- 2 lbs chicken breast, boneless, skinless
- 2 T extra-virgin olive oil
- 2 t Italian seasoning
½ t sea salt
- 3 cloves garlic, minced
¼ c chicken stock
- 1 t seasoned salt
¾ c heavy cream
- 2 T cream cheese
½ c Parmesan cheese, shredded
½ c sun-dried tomatoes, julienne
- 1 c baby spinach
- Oregano, fresh, rough chop (garnish)
- On a flat surface, lay chicken breasts out and slice in half horizontally. Pound out breast pieces to ?-inch thick. Place chicken in a large mixing bowl with oil, Italian seasoning, salt, and garlic. Coat chicken in marinade.

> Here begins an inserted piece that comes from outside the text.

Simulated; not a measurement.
{"formula": "C9H3N3", "space_group": "P2_1", "property": "refractive index and optical absorption", "method": {"name": "r²SCAN+rVV10 by independent particles, moved to HSE06's gap, without excitons, local fields, phonons or spin–orbit coupling", "program": "dft", "known_error": "In our tests on three crystals of molecules or rare-gas atoms the refractive index was 6 to 9% too high, partly because their relaxed cells are denser than the measured ones."}, "notes": ["Local fields, which are strong in a molecule or a molecular ion, would lower the index most along its bonds, and can halve the birefringence.", "The onsets rest on HSE06's gap, which is too narrow in such crystals, and leave out excitons, which lower a real edge and so take back much of that error, or reverse it. In our two tests, that gap lay 0.3 and 0.4 eV above the measured edge of absorption.", "Coordinates of k are in the reciprocal axes of the conventional cell.", "The remaining notes are on the crystal's structure and ground state.", "In a crystal of molecules, the gap in r²SCAN+rVV10 was typically 35 to 45% narrower than by G₀W₀ in our tests."], "structure": {"cell": {"a": 3.793, "b": 7.683, "c": 13.15, "beta": 90.04}, "sites": [["C", "2a", 0.0307, 0, 0.339], ["C", "2a", 0.0795, 0.7221, 0.2515], ["C", "2a", 0.0957, 0.2936, 0.832], ["C", "2a", 0.1407, 0.8267, 0.3365], ["C", "2a", 0.1718, 0.1879, 0.9182], ["C", "2a", 0.1441, 0.5682, 0.7456], ["C", "2a", 0.208, 0.4666, 0.8316], ["C", "2a", 0.2716, 0.7425, 0.7438], ["C", "2a", 0.3164, 0.7539, 0.4223], ["H", "2a", 0.0823, 0.0798, 0.405], ["H", "2a", 0.1687, 0.5885, 0.2505], ["H", "2a", 0.348, 0.5199, 0.8963], ["N", "2a", 0.2422, 0.1026, 0.9877], ["N", "2a", 0.3859, 0.8819, 0.7432], ["N", "2a", 0.4601, 0.6936, 0.4914]], "relaxed_in": "r²SCAN+rVV10", "starting_structure": "a measured one from the Crystallography Open Database"}, "values": {"refractive_index_at_long_wavelengths": 1.79, "electronic_permittivity": 3.21, "refractive_index_at_589_nm": 1.85, "refractive_index_at_589_nm_by_polarisation": {"at 26° from a": 1.51, "along b": 1.97, "at 26° from c": 2.03}, "birefringence_at_long_wavelengths": 0.455, "birefringence_at_589_nm": 0.515, "abbe_number": 17, "onset_of_direct_absorption_at_1_per_μm_eV": 4.53, "onset_above_band_gap_eV": 0.02, "onset_of_direct_absorption_at_10_per_μm_eV": 4.6, "direct_absorption_at_589_nm_per_μm": 0, "efficiency_of_an_ideal_solar_cell_0.5_μm_thick_by_direct_absorption_percent": 0.0}, "ground_state": {"method": "r²SCAN+rVV10", "program": "dft", "energy_above_hull_meV_per_atom": 385, "magnetic_order": "none"}, "notes_on_the_results": {"notes": ["Every transition is moved up by 0.76 eV, which makes the least direct gap 4.53 eV, as in HSE06. That is also its band gap, to within 0.02 eV.", "The transition across r²SCAN+rVV10's least direct gap, at the zone-boundary point k = (0.5, 0, 0), is weak: its Kane energy 2|p|²/m is 0.53 eV, as a mean over polarisations. The first transition at that point whose mean Kane energy is 1 eV or more lies 0.09 eV higher. But absorption is strong just above that gap, so the transition across the least direct gap doesn't describe the edge.", "The polarisations' onsets lie close together: their spread, from where one reaches 1 per μm to where all do, is 0.07 eV.", "Up to 12 eV, the mean ε₂, smoothed by 0.1 eV, has 5 peaks, of which the lowest in energy and the most prominent are 8.2 at 5.0 eV, 2.8 at 7.1 eV, 5.3 at 8.9 eV and 2.3 at 9.7 eV."]}, "run_times": {"this_property": ["HSE06 single point with band energies (30 atoms, 20 k-points, bands at 6 k-points): 22 s on 16 vCPUs (AMD EPYC).", "r²SCAN+rVV10 single point with independent-particle optics (30 atoms, 48 k-points, 24-point k-mesh for the optics, 139 bands, k·p interpolation between the k-points): 26 s on 16 vCPUs (AMD EPYC).", "r²SCAN+rVV10 single point with independent-particle optics (30 atoms, 48 k-points, 1 k-point for the optics, 50 empty bands): 19 s on 16 vCPUs (AMD EPYC).", "Together these used 18 vCPU-minutes."]}}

- Set pressure cooker to "sear", add oil, and press "start/stop". When oil is hot, brown chicken with marinade. Cook in batches, if needed. Add chicken stock, close and lock lid, set pressure cooker to "poultry", adjust time to 3 minutes, and press "start/stop". When done, quick release and make sure all pressure is released before opening lid.
- Carefully open lid and set pressure cooker to "sear", adjust time to 20 minutes, and press "start/stop". Add seasoned salt, heavy cream, and cream cheese, and whisk. Simmer about 5 minutes.
- Add cheese, sun-dried tomatoes, and spinach. Simmer until spinach wilts. Ladle over your favorite pasta and top with fresh oregano.